### [What you should do]
Print every line of the listing below, starting with the line that holds "yellow-phase rubidium lead" and going on through the line that holds "dimension a 4.253", both included, and print nothing else.

Given data Block Start

DFT results

crystal, space group, method, net magnetic moment [μB/atom]
GdScBi, "I4/mmm, No. 139", DFT (r2SCAN), 2.98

gas-phase dissociative electron attachment e⁻ + GaMe3(NHMe2) → GaMe2(NHMe2) + CH3⁻ by r2SCAN-D4//ωB97X-D3(BJ) (remark: not checked against measurements) => minimum energy thermochemically required for the reaction at 0 K 3.22 eV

Within r²SCAN, MoRh3Zn2 in P4/mmm is found to have a colour CIELAB (L*) of 83, a colour CIELAB (a*) of -1, a colour CIELAB (b*) of 5 and a colour CIELAB (C*) of 5.
LaAu5Ga2 in Immm was studied in r²SCAN, where its colour CIELAB (L*) equals 83, its colour CIELAB (a*) equals -1, its colour CIELAB (b*) equals 10 and its colour CIELAB (C*) equals 10.
Within r2SCAN+rVV10, Y8SnGe3Te4 in R-3m is found to have a colour CIELAB (L*) of 67, a colour CIELAB (a*) of 1, a colour CIELAB (b*) of 3 and a colour CIELAB (C*) of 3.
Within r²SCAN, La2Sc4Sn3O2 in I4/mmm is found to have a colour CIELAB (L*) of 70, a colour CIELAB (a*) of 0.00, a colour CIELAB (b*) of 4 and a colour CIELAB (C*) of 4.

DFT results

crystal	space group	case	method	remark	result
La3P2	R-3m	neutral La vacancy (3-fold site), 35-atom cell	vdW-DF2	-	average DOS within approximately ±0.4 eV of the Fermi level 0.942 states/eV per atom
CrRh₄CuGa₂ intermetallic	#123	Ge-on-Ga substitution (site 2 of 2), 1 out of 8	r²SCAN	-	average DOS within approximately ±0.4 eV of the Fermi level 0.488 states/eV per atom; total spin moment per cell 0.017 μB; largest local spin magnetic moment μ_spin 2.739 μB
MgYRh	Pnma	Ag substituting for Mg, 1 in 8	GGA-PBEsol	-	average DOS within approximately ±0.4 eV of the Fermi level 0.490 states/eV per atom
iron cobalt nickel sulfide (FeCoNi₄S₈)	#119	neutral S vacancy (next to 1 Co and 3 Ni), 28-atom simulation cell	r²SCAN	-	average DOS within approximately ±0.4 eV of the Fermi level 0.587 states/eV per atom
Ti8PbO9	R3m	close pair	HISS	-	average DOS within approximately ±0.4 eV of the Fermi level 0.203 states/eV per atom
La₂Ir₃PdAl₄ intermetallic	#115	neutral Al self-interstitial, 40-atom simulation cell	r²SCAN+SOC	-	average DOS within approximately ±0.4 eV of the Fermi level 0.571 states/eV per atom
MgHf₃Pd₁₂ intermetallic	#123	Co-on-Pd substitution (site 1 of 5), 1 out of 24	r²SCAN	doubtful	average DOS within approximately ±0.4 eV of the Fermi level 0.274 states/eV per atom
BaAu₄In₆ intermetallic	#187	Ag-on-In substitution (11-fold site), 1 out of 18	r²SCAN+rVV10+SOC	-	average DOS within approximately ±0.4 eV of the Fermi level 0.338 states/eV per atom
IrO2	Pa-3	F substituting for O, 12.5% F	LDA	-	average DOS within approximately ±0.4 eV of the Fermi level 0.579 states/eV per atom
Mg₃HfZr₁₂ intermetallic	#123	neutral Hf self-interstitial, 32-atom simulation cell	r²SCAN+rVV10	-	average DOS within approximately ±0.4 eV of the Fermi level 1.083 states/eV per atom
strontium silver copper silicide (SrAgCuSi₂)	#119	Zn-on-Si substitution, 1 out of 10	r²SCAN+rVV10+SOC	-	average DOS within approximately ±0.4 eV of the Fermi level 0.333 states/eV per atom
lanthanum scandium palladium antimonide (La₂ScPd₄Sb₃)	#115	Ag-on-Pd substitution (site 2 of 3), 12.5% Ag doping	GGA-PBEsol	-	average DOS within approximately ±0.4 eV of the Fermi level 0.497 states/eV per atom
gold indium antimonide (Au₄In₃Sb)	#139	-	HSEsol	doubtful	average DOS within approximately ±0.4 eV of the Fermi level 0.298 states/eV per atom
HfV3Ga2N2	P3m1	O substituting for N (next to 3 Hf and 3 V), 1 in 8	r²SCAN	-	average DOS within approximately ±0.4 eV of the Fermi level 0.674 states/eV per atom
Sn2CdS3	I4/mmm	-	OFR2	-	average DOS within approximately ±0.4 eV of the Fermi level 0.072 states/eV per atom
1T-VSe2	P-3m1	Nb substituting for V, 1 in 9	r²SCAN	-	average DOS within approximately ±0.4 eV of the Fermi level 0.500 states/eV per atom; degree of spin polarisation around EF 73.82 %; total spin moment per cell 9.535 μB; largest local spin magnetic moment μ_spin 1.398 μB
Zr₂AgAl intermetallic	#123	neutral Al vacancy, 32-atom simulation cell	r²SCAN	-	average DOS within approximately ±0.4 eV of the Fermi level 0.778 states/eV per atom
Ta2Ru	P-3m1	-	r²SCAN	-	average DOS within approximately ±0.4 eV of the Fermi level 0.427 states/eV per atom
GaB₄P₄Sb	#44	neutral B vacancy (site 2 of 4), 50-atom simulation cell	r²SCAN+SOC	-	average DOS within approximately ±0.4 eV of the Fermi level 0.072 states/eV per atom
Pd₉AgBi₂ intermetallic	#123	Co-on-Pd substitution (site 2 of 4), 1 out of 18	r²SCAN	doubtful	average DOS within approximately ±0.4 eV of the Fermi level 0.551 states/eV per atom
titanium vanadium indium carbide (TiVInC)	#164	neutral vanadium vacancy, 32-atom simulation cell	HSE	-	average DOS within approximately ±0.4 eV of the Fermi level 0.272 states/eV per atom; degree of spin polarisation around EF -0.07 %; total spin moment per cell 2.009 μB; largest local spin magnetic moment μ_spin 0.946 μB
Hf₅In intermetallic	#123	Sc-on-Hf substitution (site 3 of 3), 1 out of 20	optB88-vdW	-	average DOS within approximately ±0.4 eV of the Fermi level 1.089 states/eV per atom
Ni₅GeS₂	#139	Br-on-S substitution, 1 out of 8	LDA	-	average DOS within approximately ±0.4 eV of the Fermi level 0.635 states/eV per atom; largest local spin magnetic moment μ_spin 0.001 μB
MgLaCoAl₂ intermetallic	#123	neutral Al vacancy, 30-atom simulation cell	HSE12s	-	average DOS within approximately ±0.4 eV of the Fermi level 0.388 states/eV per atom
Calculated properties

- tetragonal Cd4 Hf1 Ir5 (P4/mmm, #123): PBEsol density of electronic states g(E) within roughly 0.2 eV on either side of the Fermi level 0.633 states/eV per atom
- rhombohedral Ag1 I6 Mn1 Sn1 Tl1 (R3, #146): MACE-MPA-0 (machine-learned potential) enthalpy of formation -0.57 eV/atom
- rhombohedral Ag1 Br6 Cu1 Ir1 (R3, #146), -2.4% biaxial strain in the (0001) plane: r²SCAN+D3(BJ) out-of-plane strain normal to (0001) 2.296 %
- monoclinic As2 Be1 (C2/c, #15), at 8 GPa: r2SCAN orientationally averaged effective hole mass (harmonic average) 0.191 m_0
Calculated properties

SrPdSb (space group P-6m2), (11-20) surface, 9.1 Å film by HSE06 hybrid DFT -> computed energy gap 0.00 eV
InK2CsCl6 (space group R3, rhombohedral), neutral In vacancy (VIn), 40-site supercell by GGA-PBEsol -> total spin magnetic moment of the cell 3 μ_B, largest atomic spin magnetic moment 0.432 μ_B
DFT results

compound, space group, system, theory, remark, result
C9H5N3, #14, small electron polaron, r²SCAN+rVV10, the carrier may be free, energy gain of the trapped state over the delocalized state 0.09 eV; level depth from the CBM (E_CBM − E) 0.24 eV; lattice deformation energy 0.15 eV
Ca3Cu2Zn2As4, #164, self-trapped hole (STH), r2SCAN, no self-trapped carrier was found, energy gain of the trapped state over the delocalized state 0.00 eV
Ga3AlO6, #2, self-trapped hole (STH), r2SCAN, -, energy gain of the trapped state over the delocalized state 0.68 eV; height of the level above the top of the valence band 1.90 eV; lattice deformation energy 1.22 eV
Rb2NaAl6F21, #5, small electron polaron, r2SCAN, "By its imaginary polar vibration the perfect crystal would distort at 0 K, and these numbers are for the undistorted form", energy gain of the trapped state over the delocalized state 0.13 eV; level depth from the CBM (E_CBM − E) 5.06 eV; lattice deformation energy 4.93 eV
tetragonal arsenic pentoxide, -, self-trapped hole (STH), r2SCAN, -, energy gain of the trapped state over the delocalized state 0.80 eV; height of the level above the top of the valence band 2.04 eV; lattice deformation energy 1.24 eV; hopping barrier 0.03 eV
CsNaTiO3, #63, self-trapped hole (STH), r2SCAN, -, energy gain of the trapped state over the delocalized state 0.64 eV; height of the level above the top of the valence band 2.10 eV; lattice deformation energy 1.46 eV
Cu2GaBS4, I-4, self-trapped hole, r2SCAN, no self-trapped carrier was found, energy gain of the trapped state over the delocalized state 0.00 eV
In2MoO4(TeO3)2, #14, self-trapped hole (STH), r²SCAN+rVV10, -, energy gain of the trapped state over the delocalized state 0.56 eV; height of the level above the top of the valence band 1.44 eV; lattice deformation energy 0.88 eV; hopping barrier 0.18 eV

Simulation summary

* LaCuMgSe3 (space group P21/m), electrons: HSE06 + SOC Seebeck coefficient at 300 K (doping 1e+18 per cm³) -417 μV/K, Seebeck coefficient at 300 K (doping 1e+19 per cm³) -224 μV/K, Seebeck coefficient at 300 K (doping 1e+20 per cm³) -73 μV/K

HgZnS2 in P3m1, +2% biaxial strain in the (11-20) plane by HSE06@PBE → theoretical band gap 1.26 eV
TiS2 in P-3m1, #164, biaxially strained by +2.4% in the (0001) plane by LDA (VWN) → theoretical band gap 0.00 eV; vs measured: unstrained TiS2 (CdI2 type, P-3m1): band gap 0.3 eV (single crystal)
HfZrN2 in C2, #5, fixed HfNbN2 cell by rev-vdW-DF2 → theoretical band gap 0.00 eV
Ir5Sn7 in I4mm, +1.5% uniaxial strain along [001] by DFT-PBE → theoretical band gap 0.00 eV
DFT (PBEsol) predicts that Cd$_3$AlGa$_2$Bi$_3$Te$_3$ (Cc) has an E − E(Cm order, 67% unlike pairs) of -0.268 meV/atom.

MS1 gives Mg2AgGaTe3Se (P1) (remark: doubtful: it includes the strain energy of another functional's geometry) an E − E(Cm order, 67% unlike pairs) of 7.219 meV/atom.

HISS gives FeNb$_2$S$_6$ (Cc) (remark: doubtful: it includes the strain energy of another functional's geometry) an E − E(Cm order, 67% unlike pairs) of -35.37 meV/atom.

HSE06 hybrid DFT predicts that Ag$_2$HgSiSeTe$_3$ (Cm) (Cm order with 50% unlike pairs) (remark: doubtful: it includes the strain energy of another functional's geometry) has an E − E(Cm order, 67% unlike pairs) of 86.80 meV/atom.

PET-MAD-S 1.6 (machine-learned potential) predicts that Cu$_2$HgSiSeTe$_3$ (Cm) (Cm order with 50% unlike pairs) has an E − E(Cm order, 67% unlike pairs) of 75.30 meV/atom.

r2SCAN meta-GGA predicts that Ag$_2$CdSiSTe$_3$ (P1) (P1 order with 67% unlike pairs) has an E − E(Cm order, 67% unlike pairs) of -7.039 meV/atom.

DFT (PBEsol) gives MgAg$_2$SiTeSe$_3$ (Cm) (Cm order with 50% unlike pairs) an E − E(Cm order, 67% unlike pairs) of 73.73 meV/atom.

Computed values

Within HSE06 hybrid DFT, LiVMoO6 (P21/m) is found to have a formation energy from the elements of -2.2 eV atom⁻¹.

* cubic Li₂AgIn in F4̄3m, #216: r2SCAN V/N 17.5 Å³/atom; vs lab value: volume = 17.74 Å³/atom (diffraction)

HSE06 hybrid DFT run on O on S's site beside O on S's site in the same plane in free-standing monolayer 2H-MoS2 finished: favoured charge state q for EF in the middle of the gap = 0.00 e, only stable charge state = 0.00 e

First-principles data

compound & symmetry & case & theory & remark & TDE for any surviving defect [eV] & displacement threshold energy Ed for creating a Frenkel pair of any atom [eV] \\
\hline
silicon(IV) oxide (SiO₂) & - & recoiling O atom, α-quartz structure, PKA coordinated by 2 Si, 180-atom supercell, T = 0 K, recoil direction ~3° from [0001̄] and 45° from the direction to a bonded neighbor, impact parameter 1.2 Å to the Si atom 1.1 Å ahead & r²SCAN molecular dynamics & this method missed its lab check in oxides & 19.7 & 19.7 \\
trisilicon tetranitride (Si₃N₄) & - & recoiling N atom, prototype: β-Si₃N₄, PKA site: on 3-fold axis, CN = 3 (Si), cell: 182 atoms, T = 0 K, PKA direction: [0.03 -0.27 0.24 1], angle to PKA→bonded neighbor vector: 41°, impact parameter b = 0.9 Å for N 2.7 Å ahead & r²SCAN molecular dynamics & not checked against measurements & 16.4 & 16.4 \\
Si & Fd-3m & recoiling Si atom, bonded to 4 Si, 144-atom cell at 0 K, kicked along [-0.46 -1 -0.53], 60° from pointing at a bonded neighbour, on a line that passes 0.8 Å from the Si atom 4.4 Å ahead & r²SCAN molecular dynamics & not checked against measurements; may be too low, as the damage wasn't relaxed & 12.5 & 12.5 \\
MgO & Fm-3m & recoiling O atom, bonded to 6 Mg, 184-atom cell at 0 K, kicked along [-0.73 -0.14 -1], 37° from pointing at a bonded neighbour, on a line that passes 0.6 Å from the O atom 2.9 Å ahead & r²SCAN molecular dynamics & this method missed its lab check in oxides & 26.0 & 26.0 \\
crystal & symmetry & system & theory & remark & result & expt. \\
\hline
orthorhombic CsSmCdSe$_3$ & Cmcm, #63 & structure from r2SCAN with the rVV10 vdW correction & an optimally tuned hybrid & 4f levels left out & calculated energy gap 3.76 eV & band gap 2.47 eV (single crystal, (010) face) \\
rock-salt YbSe & Fm-3m & - & HSEsol & - & cell volume per atom 25.4 Å³ per atom & volume 26.09 Å³/atom (diffraction) \\
rock-salt SrO & - & - & B3LYP & - & a-axis lattice constant 5.203 Å & a = 5.14 Å (rock salt, 298 K) \\
BaHgS2 & Pmc21 & - & RPBE & - & cell volume per atom 30.6 Å³ per atom & volume 27.86 Å³/atom (296 K, diffraction) \\
orthorhombic Co$_2$Si & Pnma, #62 & - & r²SCAN & - & a-axis lattice constant 4.850 Å; lattice parameter b 3.703 Å; unit-cell parameter c 6.961 Å & a = 4.906, b = 3.729, c = 7.09 Å (powder, Guinier X-ray diffraction, on the paper's own axes) \\
orthorhombic OsSb$_2$ & Pnnm, #58 & structure from r2SCAN relaxation & B3LYP & - & calculated energy gap 1.25 eV & band gap 0.2 eV \\
Na2In2GeSe6 & Cc & on the r2SCAN+rVV10 structure & G0W0 from HSE06 & - & calculated energy gap 3.20 eV & band gap 2.47 eV (monoclinic) \\
cubic BAs & F-43m, #216 & - & revTPSS & without LO-TO splitting & highest phonon wavenumber at q = 0 (without LO–TO splitting) 686 1/cm & highest zone-centre phonon 698 cm⁻¹ (zinc blende, single crystal, 294 K, Raman spectroscopy) \\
Computed values

* MoFe₂B₄ (Immm), (001) surface, 6.3 Å film: PBEsol mean density of states in a window of roughly ±0.2 eV centred on EF 0.576 states/eV per atom, spin polarization around the Fermi energy -26.53 %, largest atomic spin magnetic moment 1.566 μB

formula	space group	case	functional	remark	result	measured
K2BaOTe	Imma	F on O's site	a hydrogen-like model (on r²SCAN's band mass)	a hydrogen-like estimate	dopant donor ionization energy EC − ED 0.02 eV; deepest defect energy level (above the VBM or below the CBM, whichever is closer) 0.02 eV	-
KBa₃GeSe₃	I4̄3m, cubic	-	r2SCAN meta-GGA	-	density 4.35 g/cm^3; decomposition energy (negative if stable) 84 meV/atom; crystal binding energy relative to isolated atoms 4.08 eV/atom	-
La(CO3)F	P-62c	-	r2SCAN meta-GGA	-	net magnetization 0.00 Bohr magnetons per atom	-
Rb₂KBiO₃	P2₁3, cubic	(110) slab	r2SCAN meta-GGA	-	ionisation energy 3.88 eV	-
KAg₂₃Ni₇AuF₄₈	P1̄, triclinic	-	r²SCAN+U	-	volume per atom 13.7 Å3/atom	-
NaNi6In13	I-4m2	-	r2SCAN meta-GGA	-	bulk modulus B 81 GPa	-
Mg₇Zn₄RuF₂₄	Pmmm, orthorhombic	-	r2SCAN meta-GGA	-	density 4.05 g/cm^3; decomposition energy (negative if stable) 37 meV/atom; crystal binding energy relative to isolated atoms 4.46 eV/atom	-
sodium metaborate	R3̄c, rhombohedral	-	r2SCAN meta-GGA	-	ΔHf -2.44 eV/atom	formation enthalpy = -977 kJ/mol, or -2.531 eV/atom (298 K)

LAK on r²SCAN geometries run on melt-quenched amorphous InGaZnO4 (quench rate 3 K/ps), Zn atom (bonded to 4 O; 3.89 Å from the defect) at an O vacancy (charge 0; the missing O was bonded to 2 In and 1 Zn; nearest metals Zn at 1.6 Å, In at 1.9 Å, In at 1.9 Å, Ga at 3.3 Å and Zn at 3.6 Å) (remark: such values missed their lab check; a learned potential made the glass) finished: ⁶⁷Zn C_Q = -21.0 MHz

Within HSE, a vacancy of Ge next to interstitial F in diamond-cubic Ge (Fd-3m) (at the measured lattice, charge -2, spin 1/2, about C1 symmetry, nucleus: Ge with 4 Ge at 2.45 to 2.49 Å, 7.57 Å from the atom with the most spin) (remark: probably depends on the cell's size; sensitive to the k-mesh; the isotropic part lacks core polarization) is found to have a principal ⁷³Ge hyperfine value (smallest in size) of -8.20 MHz, a principal ⁷³Ge hyperfine value (middle in size) of -8.52 MHz and a principal ⁷³Ge hyperfine value (largest in size) of -13.8 MHz.
Within HSE, the Ge vacancy paired with H at an interstitial site (V_{Ge}–H_{i}) in rutile GeO2 (P4_2/mnm) (charge -2, spin 1/2, about Cs symmetry, nucleus: Ge with 6 O at 1.78 to 1.95 Å, 3.37 Å from the atom with the most spin, mean of 2 alike) (remark: the isotropic part lacks core polarization) is found to have a principal ⁷³Ge hyperfine value (smallest in size) of 0.70 MHz, a principal ⁷³Ge hyperfine value (middle in size) of 0.91 MHz and a principal ⁷³Ge hyperfine value (largest in size) of 0.96 MHz.
N on Si's site in zinc-blende SiGe (F-43m) (an ordered alloy, charge 0, spin 1/2, about Td symmetry, nucleus: Ge with 1 N at 2.13 Å and 3 Si at 2.44 Å, with the most spin, mean of 4 alike) was studied in HSE (remark: the isotropic part lacks core polarization), where its principal ⁷³Ge hyperfine value (smallest in size) equals -34.0 MHz, its principal ⁷³Ge hyperfine value (middle in size) equals -34.0 MHz and its principal ⁷³Ge hyperfine value (largest in size) equals -44.8 MHz.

In experiments on ZnS (zincblende, F-43m), the electron affinity is 3.9 eV. DFT-PBE predicts that a (11-20)-oriented 4H-zinc sulfide surface (9.5 Å slab) has an E_vac − E_CBM of 3.16 eV.
HSE06+D3(BJ) gives the (11-20) surface of MgZnO2 (P3m1) (9.9 Å film) an E_vac − E_CBM of 3.23 eV.
MS2 gives a sheet of SnSSe (P63mc) (4 layers) (remark: doubtful) an E_vac − E_CBM of 5.86 eV.
SCAN gives the (11-20) surface of Cd2SSe (P3m1) (8.4 Å film) an E_vac − E_CBM of 4.14 eV.
LDA+SOC predicts that a (11-20)-oriented ordered GaP0.5As0.5 surface (P3m1, No. 156) (3.9 Å slab) has an E_vac − E_CBM of 4.05 eV.
DFT-PBEsol gives the (100) surface of LiInO2 (I41/amd) (6.5 Å film) an E_vac − E_CBM of 3.64 eV.
HSE06@PBE gives a (100)-oriented ordered Ge0.5Si0.5O2 surface (Pmn21, No. 31) (4.2 Å slab) an E_vac − E_CBM of 6.64 eV.
r²SCAN+D3(BJ) predicts that a neutral sulfur-on-tungsten antisite defect (next to 5 S and 1 Se) in a sheet of W2MoS5Se (calculated in a cell of 27 atoms) (remark: doubtful) has an E_vac − E_CBM of 4.95 eV.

formula	space group	case	theory	result	measured
yellow-phase rubidium lead iodide	-	-	PBEsol	unit cell dimension a 10.29 Å; b-axis lattice constant 4.730 Å; cell parameter along the c axis 17.25 Å; ρ 5.332 g cm⁻³; average nearest-neighbor distance 3.275 Å; shortest interatomic distance 3.080 Å	a = 10.259, b = 4.768, c = 17.358 Å (orthorhombic NH4CdCl3 type (delta), 300 K, Pnma setting, neutron powder diffraction, on the paper's own axes)
GeSi5	P-3m1	-	PBE	unit cell dimension a 3.904 Å; cell parameter along the c axis 19.11 Å	-
Br2 P1 Pb2 Rb1	P-6m2, hexagonal	-	r²SCAN	unit cell dimension a 4.253 Å; cell parameter along the c axis 12.50 Å	-
Hf1 Si4 Ti3	Pm, monoclinic	Nb_Ti center (site 3 of 3), 16.7% Nb	PBEsol	unit cell dimension a 5.045 Å; b-axis lattice constant 3.660 Å; cell parameter along the c axis 6.568 Å; mean dopant–neighbour distance over the 7 closest atoms 2.640 Å; relative change in volume per atom 0.425 %	-
N3 Ti2 Zr1	I4/mmm, tetragonal	-	PBE	unit cell dimension a 3.108 Å; cell parameter along the c axis 13.14 Å	-
YInSc2AlGaN6	C2	-	PBE	unit cell dimension a 5.592 Å; b-axis lattice constant 9.556 Å; cell parameter along the c axis 5.597 Å; ρ 5.643 g cm⁻³; average nearest-neighbor distance 2.163 Å; average bond length from Al to its 6 closest atoms 2.158 Å	-
Ge2 S5 Sc2	P-3m1, trigonal	-	r2SCAN+rVV10	unit cell dimension a 3.760 Å; cell parameter along the c axis 15.15 Å; ρ 3.541 g cm⁻³; average nearest-neighbor distance 2.589 Å; average layer-to-layer distance 15.15 Å	-
antifluorite sodium sulfide	Fm-3m, cubic	-	PBEsol	unit cell dimension a 6.491 Å; ρ 1.896 g cm⁻³; average nearest-neighbor distance 2.811 Å; average bond length from S to its 8 closest atoms 2.811 Å	a = 6.526 Å (antifluorite), density = 1.856 g/cm³ (C1)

Given data Block End

### [Written solution]
yellow-phase rubidium lead iodide	-	-	PBEsol	unit cell dimension a 10.29 Å; b-axis lattice constant 4.730 Å; cell parameter along the c axis 17.25 Å; ρ 5.332 g cm⁻³; average nearest-neighbor distance 3.275 Å; shortest interatomic distance 3.080 Å	a = 10.259, b = 4.768, c = 17.358 Å (orthorhombic NH4CdCl3 type (delta), 300 K, Pnma setting, neutron powder diffraction, on the paper's own axes)
GeSi5	P-3m1	-	PBE	unit cell dimension a 3.904 Å; cell parameter along the c axis 19.11 Å	-
Br2 P1 Pb2 Rb1	P-6m2, hexagonal	-	r²SCAN	unit cell dimension a 4.253 Å; cell parameter along the c axis 12.50 Å	-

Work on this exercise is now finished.